A riveting tour
de force by Canada’s leading military historian about the heroic Black Watch’s
fight for survival at Verrières Ridge
Centred around
one of Canada’s most storied regiments, Seven Days in Hell tells
the epic tale of the bloody battle for Verrières Ridge, a dramatic saga that
unfolded just weeks after one of Canada’s greatest military triumphs of the
Second World War. O’Keefe takes us on a heart-pounding journey at the sharp end
of combat during the infamous Normandy campaign, when more than 300 Black Watch
Highlanders from across Canada, the United States, Great Britain and the Allied
world found themselves embroiled in mortal combat against elite Waffen-SS units
and grizzled Eastern Front veterans. Only a handful walked away. Pinned down as
the result of strategic blunders and the fog of war, the men were thrust into a
nightmare where station, rank, race and religion mattered little and only
character won the day. Drawing on formerly classified documents and rare first-person
testimony from the men who fought on the front lines, O’Keefe follows the
footsteps of the ghosts of Normandy, giving a voice yet again to the men who
sacrificed everything in the summer of 1944.
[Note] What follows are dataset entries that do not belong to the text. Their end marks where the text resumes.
Estimates, from a fitted model

For each compound: ML-estimated formation enthalpy [eV/atom]; ML-estimated highest optical mode frequency [wavenumbers]; ML-estimated polycrystalline bulk modulus [GPa]; ML-estimated heat conductivity [W/(m K)]
In0.9Sb0.1Se (space group R3m) = -0.57 207 40.4 1.06
Ba6Pb23 = -0.41 109 34.4 10.3
CaTiFe11 = -0.03 354 122 14.9
La0.36Y0.64H3 = -0.62 1580 74 3.85
Ce3W2 = 0.03 208 57 3.76
YbH3 = -0.51 1538 56 5.2
Li2Cu2SeO6 = -1.35 905 66 2.96
Mg21Pt8 = -0.57 307 73 50
Rb2Nb2H2O5 = -2.13 1803 53 2.08
Gd4Zr3O12 = -3.85 755 157 2.01
Y6SO12 = -3.55 921 148 3.46
TbP3 = -0.90 446 77 3.25
NbSi1.79Cu0.21 = -0.54 445 178 18.6
W5Mo3 = -0.03 252 297 136
1T-CrSe2 = -0.62 276 42.4 6.2
H6C5O5Br2 = -0.44 3419 9.6 2.21
CuP0.98V0.02O5.5H4 = -1.47 3443 44.1 2.62
Na3Fe4Br2O12 = -1.25 819 57 2.31
LaPt6 = -0.55 218 192 23.3
Cr0.46Re0.54O2 = -1.92 771 229 10.7
YSbO4 = -2.70 762 158 5.6
ZrCl0.9I0.1O0.43 = -2.23 575 51 2.06
Cs3DySb4F18 = -2.84 578 17.2 0.58
Mn50Al23 = -0.20 353 139 17.8
Nd4Nb3VO16 = -3.34 849 136 2.43
Ce4C2Cl5 = -1.95 568 44.1 1.30
K3Ba3AlMg3F18 = -3.85 601 52 1.74
Gd2Rb2Mo4Bi2O19 = -2.31 906 67 1.52
NiAg4Ge2S7 = -0.33 419 56 0.309
Y3H9W2O15 = -2.13 2486 62 1.64
ZrTl2Te3S9 = -0.45 399 25.5 0.76
Sr7Co4P2O18 = -2.60 967 107 2.28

Machine-learning estimates for known or invented materials (not calculations).

Q: What does ML-r²SCAN+rVV10 give for GaSn3GeTe5 (R3m, rhombohedral)?
A: The K0 is 40 GPa.

Task: estimate the ML model of a learned potential result for amorphous Sr63Al31Ta6 oxynitride with 20% N.
Answer: mass per unit volume 4.3 g/cm³

Q: What does ML-r²SCAN+rVV10 give for a WGeSe2S2(100) slab (Pmma, orthorhombic)?
A: The VBM depth below vacuum is 5.4 eV.

Task: estimate the ML-r²SCAN result for glassy silicon strontium oxynitride (Si0.52Sr0.48O0.776N0.496) (remark: a learned potential made the glass).
Answer: estimated Eg including tail states 2.8 eV

Task: estimate the ML-r²SCAN result for Sc2MgIr3 (Imm2, orthorhombic).
Answer: ωp 5.3 eV

Q: What does ML-RPBE give for an Y6BiP4S2(130) slab (Cmcm, orthorhombic)?
A: The Ead of O using RPBE is -0.7 eV.

Task: estimate the ML-r²SCAN+rVV10 with HSE06 band edges result for the Cd (10-10)–monolayer phosphorene interface (remark: this method failed a lab check).
Answer: barrier height ΦBn 0.3 eV

Q: What does ML-DD-RSH-CAM give for Ce on Mg's site in BaMgAsF (P4/nmm) (remark: further charges may be stable)?
A: The (+/0) level relative to the valence band maximum is 2.2 eV.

DAVID O’KEEFE is an award-winning historian, documentarian and professor at Marianopolis College in Westmount, Quebec. He served with the Black Watch (Royal Highland Regiment) of Canada in the Canadian Forces in Montreal and worked as a signals intelligence research historian for the Directorate of History and Heritage. He created and collaborated on more than fifteen documentaries for the History channel and National Geographic and has appeared on CBC, CTV, Global Television and the UKTV Network in Great Britain. He wrote and co-produced the groundbreaking documentary Dieppe Uncovered, which made headlines around the world, as well as the documentary Black Watch Snipers. He is also the writer, co-creator and host of the History channel’s program War Junk. In addition, he is the bestselling author of One Day in August: The Untold Story behind Canada’s Tragedy at Dieppe, a finalist for the John W. Dafoe Book Prize, the CAA Lela Common Award for Canadian History and the RBC Taylor Prize. David O’Keefe lives in Rigaud, Quebec, with his wife and children.